In view of the above, on May 12, 2014, the Board of the National Bank passed Resolution No. 270 “On Changing the Settlement Period under Export and Import Transactions and the Imposition of Mandatory Sale of Foreign Exchange Proceeds from Exports” registered by Ukraine’s Ministry of Justice on May 14, 2014, as No. 496/25273, which, inter alia, envisages the following:
the shortening of the period for performing payments under the export and import transactions from 180 to 90 days;
the imposition of a mandatory requirement to sell the foreign exchange in the interbank foreign exchange market. Mandatory sale applies to:
proceeds in foreign currency from overseas obtained by legal entities other than authorized banks, sole proprietors, foreign missions (except for diplomatic missions and consular offices) and credited to the accounts opened with the authorized banks to engage in joint activities without establishing a legal entity, as well as foreign exchange proceeds credited to residents' accounts opened outside Ukraine on the basis of individual licenses granted by the National Bank of Ukraine;
proceeds in foreign currency received by individuals from abroad in an amount equal to or exceeding UAH 150,000 per month. Foreign currency proceeds coming from outside Ukraine that have been erroneously transferred and refunded to individuals (residents and non-residents) are not subject to mandatory sale.
Mandatory sale is applicable to proceeds in foreign currency included in the first group of the foreign currency and banking metal classification and Russian roubles.
Imposed as a temporary measure, the above-mentioned requirement is due to take effect from 20 May and will remain in force until 20 August 2014.
Pursuant to NBU Board Resolution No. 271, dated May 12, 2014, “On Establishment of the Amount of Foreign Exchange Earnings subject to the Mandatory Sale”, 50% of export proceeds in foreign currency obtained by residents from the sale of goods under foreign economic contracts are subject to mandatory sale.
Commenting on the resolutions passed by the National Bank of Ukraine Board, Director of General Department of Monetary Policy Olena Shcherbakova has pointed out that the efficiency of the instruments that have been effective over the past 18 months is undoubted.
“In light of the tense geopolitical situation and turbulent external conditions, it is logical that the National Bank has resorted to such instruments as mandatory sale of the portion of export proceeds in foreign currency and the shortening of the settlement period under the export and import transactions. Envisioned as temporary measures, they will help ensure smooth inflows of foreign exchange into the foreign exchange market of Ukraine and take some pressure off the exchange rate of the hryvnia, thus, restoring the overall equilibrium in the Ukrainian money market,” she said.

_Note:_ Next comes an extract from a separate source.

Calculated properties

We ran hybrid DFT (HSE06) on an interstitial N2 molecule in amorphous InGaZnO4 (mean over sites beside voids, Fermi level at the conduction band minimum, against N2 gas) (remark: a learned potential made the glass; not checked against measurements; without dispersion) and found that its formation energy (charge 0) is 1.21 eV.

According to Ms Olena Shcherbakova, in April 2014, the supply of foreign exchange had surpassed the demand for foreign exchange in both segments of the foreign exchange market. In April, in particular, the net supply of foreign exchange in the cashless segment of the foreign exchange market amounted to USD 171.6 million, whereas that in the cash segment of the foreign exchange market reached USD 258.8 million. However, starting from mid-February 2014, the National Bank has not intervened in the market by selling foreign exchange. In April, the regulator carried out no interventions in the foreign exchange market.
She also drew attention to the fact that the central bank had shortened to 3 months the period during which the above-mentioned measures would remain in effect. The measures that had previously been imposed by the regulator remained in effect for 6 months, the maximum possible validity period prescribed by law. The shortening of the period during which these measures remain in effect can be attributed to better market expectations in the context of the resumption of co-operation with international financial institutions.
Approved by NBU Board Resolution No. 34, dated February 4, 1998, (as amended by NBU Board Resolution No. 378, dated October 2, 2002, and registered by Ukraine’s Ministry of Justice on October 24, 2002, as No. 841/7129) (as amended from time to time).